• **SOURCE DOCUMENT**:

■ ■ ■ ■ ■

Ulrike Meinhof develops the case of the 67 ha district in Antananarivo.
When I was doing fieldwork in Madagascar, I started very much from the bottom up, from scratch, because I had not really been many times in Madagascar before, only just very rarely. And I depended very much on what I call the human hubs. I depended on major musicians who were guiding me, initially, through the whole country and also bringing me the connections. And one of the interesting things I found was that when they talked about Antananarivo, they said, oh, there’s this region where all the migrants go. And I said, oh, what do you mean all the migrants go?
And it turned out what they meant was that all the people who came from outside of Antananarivo from the coasts, from the south and the north and the east and the west, they referred to them as migrants. So all these people would gather in a particular district of Madagascar, which is called like that because that is, in fact, its size. The size of the hectare that is what the name of that part is.
It was like sort of a guiding path for these people who came from the outside. They ended up in the 67 hectare– often said hectare. And from there, they started to make connections to other musicians who were already there before who were still either living in that same area or had branched out and who had now moved into other parts of Antananarivo. And once that happened, they often then encountered people who then enabled their passage into Paris to become migrants in our sense of the world.
We tend to think of migrants as people who cross national boundaries rather than people who are internally migrating, when, in fact, the internal migration is often even harder than the one from once you’ve arrived in Antananarivo and once you manage to create some kind of existence for yourself. To step outside of Antananarivo into another European country is often less dramatic than this initial move. And a lot of failures occur on that particular initial move.

■ ■ ■ ■ ■

• **WHAT YOU ARE ASKED TO DO**:
Answer these questions about the account of the 67 ha district:
(a) Who guided the speaker through Madagascar at first?
(b) What did those guides call the people who came to Antananarivo from the coasts, south, north, east and west?
(c) On which move does the account say a lot of failures occur?

• **INFORMATION SUPPLIED**:
■ ■ ■ ■ ■

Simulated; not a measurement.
{"formula": "Mg8Ga3Ge2", "space_group": "Cmmm", "property": "relaxed structure and formation energy", "method": {"name": "r²SCAN", "program": "dft", "known_error": "On alloys and other crystals with few anions or none in our tests, it missed measured formation enthalpies by 0.05 eV per atom and volumes by 1.5% on average. Its competing phases and elements may have used any of our builds. Put on one zero, their energies agreed within 0.13 meV per atom in nine of ten, but about one magnetic run in fifty ended in another state."}, "notes": ["A learned potential took the relaxation's first steps, and DFT finished it. No distortion of lower symmetry was looked for, except any that an order of spins or orbitals brings, so the crystal may be unstable against one.", "The hull is built from a list of measured and predicted phases of these elements, in the same method. Most of those were relaxed by a learned potential and then loosely by DFT, which in a few left the potential's cell as it was.", "The states at the Fermi level are averaged over about 0.1 eV.", "A label such as Mg1 counts that element's sites, in the structure's order.", "The formation energy is relative to hcp Mg, α-Ga and diamond Ge.", "Our list of phases has no other structure of this formula, so none was compared."], "values": {"formation_energy_eV_per_atom": -0.184, "energy_above_hull_meV_per_atom": 67, "cohesive_energy_eV_per_atom": 2.49, "band_gap_eV": 0.0, "states_at_fermi_level_per_eV_per_atom": 0.2, "unenhanced_sommerfeld_coefficient_mJ_per_K2_per_mol_of_atoms": 0.47, "density_g_per_cm3": 3.35, "volume_Å3_per_atom": 20.92, "magnetic_order": "none", "dimensions_of_bonding": 3, "is_polar": false, "nearest_neighbours_Å": {"Mg–Ge": 2.73, "Mg–Ga": 2.81}, "neighbours": {"Mg1": "2 Ge at 2.80 Å, 2 Ga at 2.81 Å and 6 Mg (4 at 3.18, 1 at 3.22 and 1 at 3.23 Å)", "Mg2": "2 Ge at 2.75 Å, 4 Ga (2 at 2.87 and 2 at 2.88 Å) and 5 Mg (4 at 3.22 and 1 at 3.23 Å)", "Mg3": "2 Ge at 2.73 and 2.84 Å, 3 Ga (2 at 2.83 and 1 at 2.87 Å) and 6 Mg (2 at 3.18, 3 at 3.22 and 1 at 3.42 Å)", "Ga1": "8 Mg (4 at 2.87 and 4 at 2.88 Å) and 4 Ga at 3.18 Å", "Ga2": "8 Mg (2 at 2.81, 4 at 2.83 and 2 at 2.87 Å) and 2 Ga at 3.18 Å", "Ge": "8 Mg at 2.73 to 2.84 Å [cube]"}, "shortest_distances_of_other_pairs_Å": {"Ga–Ge": 3.37}, "lowest_mixture_of_other_formulas": [{"formula": "Mg2Ge", "space_group": "Fm-3m", "share_of_atoms": 0.462, "formation_energy_eV_per_atom": -0.351, "structure_is_from": "the Materials Project"}, {"formula": "MgGa", "space_group": "Cmcm", "share_of_atoms": 0.308, "formation_energy_eV_per_atom": -0.173, "structure_is_by_analogy": true}, {"formula": "Mg2Ga", "space_group": "P-62c", "share_of_atoms": 0.231, "formation_energy_eV_per_atom": -0.154, "structure_is_from": "the Materials Project"}], "energy_above_that_mixture_meV_per_atom": 67}, "structure": {"cell": {"a": 9.098, "b": 13.277, "c": 4.503}, "sites": [["Mg", "4i", 0, 0.1214, 0], ["Mg", "4i", 0, 0.365, 0], ["Mg", "8q", 0.2466, 0.1289, 0.5], ["Ga", "2c", 0.5, 0, 0.5], ["Ga", "4g", 0.2533, 0, 0], ["Ge", "4j", 0, 0.2465, 0.5]], "relaxed_in": "r²SCAN", "before_relaxation": {"source": "a calculated one from the Alexandria database", "space_group": "Cmmm", "cell": {"a": 9.173, "b": 13.445, "c": 4.525}, "sites": [["Mg", "4i", 0, 0.1192, 0], ["Mg", "4i", 0, 0.3624, 0], ["Mg", "8q", 0.2473, 0.1298, 0.5], ["Ga", "2c", 0.5, 0, 0.5], ["Ga", "4g", 0.2577, 0, 0], ["Ge", "4j", 0, 0.2447, 0.5]]}}, "notes_on_the_results": {"notes": ["No moments survive from a start with parallel spins."]}, "run_times": {"relaxation_and_ground_state": ["The learned potential PET-MAD, first guess at the structure, which DFT may not use (13 atoms): 10 s on 4 vCPUs (Intel Xeon).", "r²SCAN single point, 3 runs (13 atoms): from 13 s (120 k-points, light settings) to 23 s (120 k-points, spin-polarised, light settings) on 4 vCPUs (AMD EPYC), summing to 53 s.", "r²SCAN single point (13 atoms, 324 k-points): 8 s on 16 vCPUs (AMD EPYC).", "r²SCAN relaxation (13 atoms, 128 k-points, 5 steps): 13 s on 16 vCPUs (AMD EPYC).", "r²SCAN single point with band energies (13 atoms, 168 k-points, bands at 139 k-points): 14 s on 16 vCPUs (AMD EPYC).", "Together these used 14 vCPU-minutes."]}}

■ ■ ■ ■ ■

• **OUTPUT OF THE EXERCISE**:
(a) Major musicians, who also brought the speaker connections.
(b) Migrants.
(c) The initial move, the internal migration into Antananarivo.